How to Build Custom CTI Dashboards in Salesforce
27 min
As Salesforce admins, we know that call center efficiency lives and dies by visibility. Your team needs real-time insights into call volumes, agent performance, and customer interactions, and they need it presented in a way that's intuitive and actionable. That's where custom Computer Telephony Integration (CTI) dashboards come in.
Over the years, I've built dozens of CTI dashboards for sales and service teams in Salesforce, and I've learned that the difference between a Salesforce dashboard that gets ignored and one that drives results comes down to thoughtful design and proper implementation. In this comprehensive guide, I'll walk you through everything you need to know to build custom CTI dashboards in Salesforce that your users will actually use.
Understanding CTI Data in Salesforce
Before we dive into the Salesforce dashboard building, let's establish what we're working with. CTI integration brings telephony data into Salesforce, typically through a Salesforce softphone adapter. This creates a rich dataset that includes call duration, disposition codes, queue times, agent status, and customer interaction history.
The beauty of CTI in Salesforce is that it creates standard and custom Salesforce objects to store this data. Most CTI providers create Salesforce Task records for calls, but many also implement custom objects like Call Logs, Voice Calls, or Interaction Records. Understanding your specific CTI provider's Salesforce data model is critical before you start building Salesforce dashboards.
For PhoneIQ specifically, the platform stores comprehensive call data that integrates seamlessly with standard Salesforce objects, making it particularly dashboard-friendly. You'll want to familiarize yourself with which Salesforce fields capture inbound versus outbound calls, how call outcomes are recorded in Salesforce, and where queue and wait time data lives.
Planning Your Salesforce Dashboard Strategy
The biggest mistake I see Salesforce admins make is jumping straight into Salesforce Report Builder without thinking through what their users actually need. A successful CTI dashboard in Salesforce starts with stakeholder conversations.
Sit down with your team leads and ask specific questions: What decisions do they need to make daily? What metrics indicate problems? What trends do they want to spot early? For a Salesforce sales team, they might care about connection rates and talk time. For Salesforce service teams, first call resolution and average handle time might be more critical.
I typically segment CTI dashboards in Salesforce into three categories: real-time operational dashboards, performance management dashboards, and strategic analytics dashboards. Each serves a different purpose and audience. Real-time Salesforce dashboards might show current queue depth and agent availability. Performance dashboards track individual and team metrics over time in Salesforce. Strategic dashboards reveal trends and patterns for leadership planning.
Don't try to build one mega Salesforce dashboard that does everything.
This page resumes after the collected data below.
Calculated properties

| formula | system | method | remark | result |
|---|---|---|---|---|
| bare Ru(0001) | I atom (bonded to 3 Ru of the surface; one of 4 alike) of reacted SiI4 (split into Si (on Ru) and 4 × I (on Ru)), coverage 0.99 per nm² | PBEsol ΔSCF on r2SCAN+rVV10 geometries | its lab check passed, but had no case like this; other products may be lower | binding energy Eb of the iodine 3d5/2 level with respect to the Fermi energy after calibration to one experimental line 619.95 eV |
| hydroxylated (-111) surface of monoclinic HfO2 with 2.3 terminal and 2.3 bridging OH groups per nm² | I atom (bonded to C, and to Hf of the surface) of intact adsorbed EtI, at a coverage of 0.76/nm² | PBEsol ΔSCF on r2SCAN+rVV10 geometries | its lab check passed, but had no case like this | I 3d5/2 BE (vs. E_vac of the adsorbate-free surface, one-point calibration to experiment) 625.99 eV |
| clean RuAl(110) surface | I atom (bonded to Si, and to Ru of the surface; one of 2 alike) of intact adsorbed SiH2I2, at a coverage of 1.00/nm² | RPBE ΔSCF on r2SCAN+rVV10 geometries | its lab check passed, but had no case like this; at best metastable, as a reacted form is lower | binding energy Eb of the iodine 3d5/2 level with respect to the Fermi energy after calibration to one experimental line 620.69 eV |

Users will ignore it because it's overwhelming. Instead, create focused Salesforce dashboards for specific roles and use cases.
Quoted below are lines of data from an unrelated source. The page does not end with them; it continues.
Sr$_{1.5}$Ba$_{0.5}$SiO$_4$ in #62, disordered solid solution | r²SCAN (remark: The cell didn't keep the structure that is given, since the atoms of one kind of site moved 0.33 Å together, so its values are those of a distorted form) | average volume per atom: 14.5 Å3/atom
MnAuSb in #216, Mo at infinite dilution | r²SCAN (remark: it replaces Au) | ΔH$_{soln}$ (at solute saturation): 1.22 eV | volume difference relative to the pure host: -2.2 Å³ per solute atom | impurity moment μ$_{imp}$: 1.0 μ_B
(110)-oriented Hg$_2$CdSe$_3$ surface in #9, terminated by Hg over Se and Cd and, on the other side, terminated by Se over Hg, Se, Hg, Se, Hg, Se and Cd | r²SCAN+rVV10 | surface energy averaged over both terminations: 0.44 J m-2 | average isotropic surface stress (positive = tensile): 0.0 N/m
RbSmO2 in R-3m, interstitial Sm, in the growth that favours it most | r²SCAN with HSE06 band edges (remark: further charges may be stable) | formation energy for E$_F$ in the middle of the band gap: 3.52 eV
monoclinic ZrO2 in P21/c, Al on Zr's site next to N on O's site | HSE06 (remark: Al_Zr–N_O(+4) has rearranged away from the named sites) | (4+/3+) charge transition level above the VBM: 1.08 eV | (4+/3+) charge transition level below the CBM: 4.12 eV
bixbyite indium oxide, H–Mo defect pair ($\mathrm{H_{i}}$–$\mathrm{Mo_{In}}$) | HSE06 | net spin magnetic moment m$_s$ at defect charge +4: 0 μ_B | net spin magnetic moment m$_s$ at defect charge +3: 1 μ_B | net spin magnetic moment m$_s$ at defect charge +2: 2 μ_B
CoPtO2 in R-3m, (0001) surface, ending in Pt over O | r²SCAN+U | electron work function: 5.20 eV
La2Pd4InGa in P-3m1, (10-12) surface, ending in Pd over LaPd | r²SCAN | perpendicular relaxation of the outermost palladium atoms away from the slab's central plane: -0.39 Å
WPt$_6$Cu$_5$ in #65, neutral W vacancy, under tungsten-rich conditions | r²SCAN | ΔE$_f$ without atomic relaxation: 1.38 eV | total moment difference (final − initial): 0.0 μ_B
alpha-TiNBr in Pmmn, interstitial N | r²SCAN+rVV10 with HSE06 band edges (remark: further charges may be stable) | zero-phonon energy for hole capture at a centre of charge -1: 1.01 eV | reorganisation energy λ for hole capture by a centre of charge -1: 0.79 eV | average phonon energy for hole capture in charge state -1: 60 meV | classical barrier for nonradiative hole capture in charge state -1: 0.02 eV
GdAlO3 perovskite in Pnma, (010) surface, ending in half a plane of GdO over O, from the bulk band edges | r²SCAN | conduction band minimum below the vacuum level: -0.39 eV
copper sulfate in #11 | HSE06 | calculated monolayer band gap: 4.02 eV
Tc$_3$Se$_4$I in #14, Se vacancy, atomic position 4e: 0.3, 0.6, 0.26 | r²SCAN+rVV10 with HSE06 band edges | N$_{unpaired}$ (q = +1): 1 | N$_{unpaired}$ (q = 0): 0.00
Ti$_5$NiSb$_3$ in #193, In at infinite dilution | r²SCAN (remark: it replaces Ni) | ΔH$_{soln}$ (at solute saturation): 0.22 eV | volume difference relative to the pure host: 11.7 Å³ per solute atom
(110)-oriented Rb$_2$LiDyBr$_6$ surface in #225, terminated by half a layer of Br over Rb$_2$LiDyBr$_2$ | r²SCAN+rVV10 (remark: 4f levels left out) | calculated forbidden gap width at the crystal surface: 4.21 eV
Na3NbS4 in Fdd2, (100) surface, ending in half a plane of S over S, S, NaS, Na, NaNb, NaNb, Na, NaS, S, S, S, 2 S, S, Na, Nb, Na4S2, Nb, Na, S, 2 S, S, S, S, NaS, Na, NaNb, NaNb, Na, NaS, S, S, S, 2 S and S, from the bulk band edges | HSE06 | E$_{vac}$ − E$_{VBM}$: 6.95 eV
(201)-oriented α-selenium dioxide surface, terminated by O over Se | r²SCAN+rVV10 | γ$_{surf}$: 0.38 J m-2
alpha-Al2O3 in R-3c, Ge on Al's site next to a vacancy of O | HSE06 (remark: Ge_Al–v_O can rearrange into a lower defect) | binding energy for p-type limit, E$_F$ = E$_v$ (> 0 is attractive): -0.91 eV | binding energy for E$_F$ = E$_v$ + E$_g$/2 (> 0 is attractive): 1.95 eV | binding energy for neutral defects (> 0 is attractive): 2.19 eV
(10-1)-oriented Gd$_2$Ti$_4$O$_{11}$ surface in #15, terminated by O over O and Gd | r²SCAN | E$_{SS}$ − E$_V$ (filled surface states): 0.11 eV | isotropic part of the surface stress tensor (positive for tension): -0.2 N/m
Cs$_2$Ba$_3$Cu$_2$Sb$_2$S$_{10}$ in #12, P substitutional on S, 8j site at (0.06, 0.14, 0.74), most favorable growth conditions for the defect | r²SCAN+rVV10 with HSE06 band edges | formation energy for E$_F$ in the middle of the band gap: 2.18 eV
Mg$_2$Al$_2$Se$_4$S in #164 | r²SCAN+rVV10 | E$_{exf}$: 15.0 meV/Å² | energy of exfoliation: 21 meV per atom | monolayer ionization potential: 5.22 eV | 1L electron affinity: 3.00 eV
(20-1)-oriented La$_2$CrO$_6$ surface in #15, terminated by 2 O over O | r²SCAN | γ$_{surf}$: 0.61 J m-2
T2-MgAl$_2$C$_2$, Al-on-Mg antisite defect | HSE06 | (+/0) charge transition level above the VBM: 2.48 eV | donor ionization energy (+/0): 0.01 eV
ZrSnSe$_2$S$_2$ in #31 | r²SCAN+rVV10 | calculated energy gap: 0.18 eV
BeCdSi$_2$P$_4$ in #82, Be-on-Si antisite defect, Wyckoff position 2b at (0, 0, 0.5), most favourable chemical potential limit for the defect | r²SCAN with HSE06 band edges (remark: further charges may be stable) | ΔE$_f$(q = 0) with the Fermi energy at the VBM: 2.31 eV | ΔE$_f$(q = -1) with the Fermi energy at the VBM: 2.56 eV | ΔE$_f$(q = -2) with the Fermi energy at the VBM: 3.15 eV
RbLiMoO4 in Cc, interstitial H | r²SCAN with HSE06 band edges | N$_{unpaired}$ (q = +1): 0.00 | N$_{unpaired}$ (q = 0): 1 | N$_{unpaired}$ (q = -1): 0.00
CdCoCl$_4$ in #12 | r²SCAN+U+rVV10 | calculated minimum direct energy gap: 3.35 eV
2H-molybdenum diselenide, Br substitutional on Se | HSE06 (remark: The perfect crystal gains by a distortion that a defect or a carrier set off in another calculation, so it is probably unstable at 0 K, and these numbers are for the undistorted form) | (+/0) charge transition level above the VBM: 0.96 eV | donor ionization energy (+/0): 0.52 eV
CuScSb2S5 in Cmc21, Sb vacancy, site 4a at 0 0.35 0.78 | r²SCAN+rVV10 with HSE06 band edges (remark: further charges may be stable) | (+/−) charge transition level above the VBM: 0.31 eV | (+/−) charge transition level below the CBM: 1.27 eV | (−/3−) charge transition level above the VBM: 0.68 eV | (−/3−) charge transition level below the CBM: 0.90 eV
Mn5Si3-type pentatitanium trisilicide, Mg at infinite dilution | r²SCAN (remark: it replaces Ti; with a chemical potential of -0.71 eV for the replaced atom) | E$_{sol}$ relative to the pure solute element: 0.72 eV
alpha-quartz silica in #154, Mg–As defect pair ($\mathrm{Mg_{Si}}$–$\mathrm{As_{Si}}$) | HSE06 (remark: the host may rearrange around As_Si–Mg_Si(+2); the host may rearrange around Mg_Si(+1); a lower state of Mg_Si(+1) may be missing) | binding energy for p-type limit, E$_F$ = E$_v$ (> 0 is attractive): 0.43 eV
sodium metathioborate in #167, P substitutional on S, atomic position 18e: 0.88, 0, 0.25 | HSE06 | (+/0) charge transition level above the VBM: 0.56 eV | donor ionization energy (+/0): 2.93 eV | acceptor ionization energy (0/−): 1.04 eV | (0/−) charge transition level below the CBM: 2.45 eV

Building the Foundation: Salesforce Reports
Salesforce dashboards are only as good as the Salesforce reports that feed them. This is where your Salesforce data model knowledge becomes crucial.
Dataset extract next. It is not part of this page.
Calculated properties

| compound | system | method | remark | result |
|---|---|---|---|---|
| Si(OEt)4 adsorbed on hydroxylated hexagonal La2O3(0001), with 10.0 OH per nm² | coverage 0.83 per nm², intact | r2SCAN+rVV10 | one of several forms of this termination; the surface is metastable, as it has a lower form | surface deformation energy 0.67 eV; E$_{def}$(adsorbate) 3.56 eV; adsorbate-surface interaction energy relative to the deformed fragments -5.83 eV; adsorption energy contribution from nonlocal vdW correlation -0.83 eV |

Start by identifying your key metrics. For most CTI dashboards in Salesforce, you'll need reports that answer questions like:
- How many calls are we handling per day, week, or month?
- What's our average call duration by team or individual?
- What percentage of calls are resulting in conversions or resolutions?
- How long are customers waiting in queue?
- What's our abandonment rate?
- Which agents are performing above or below benchmarks?
For each metric, you'll build a Salesforce report using the appropriate Salesforce object. If your CTI solution logs calls as Salesforce Tasks, you'll create Salesforce Task reports with filters like Task Type equals "Call" and Status equals "Completed." Make sure to add date filters in Salesforce Report Builder. I typically default to "Current Month" or "Last 7 Days" for operational dashboards.
Here's a pro tip for Salesforce admins: use bucket fields in Salesforce reports to create meaningful categories in your reports. For instance, you might bucket call duration into "Quick (0-2 min)," "Standard (2-5 min)," "Extended (5-10 min)," and "Marathon (10+ min)." This makes your Salesforce dashboard components more readable and actionable.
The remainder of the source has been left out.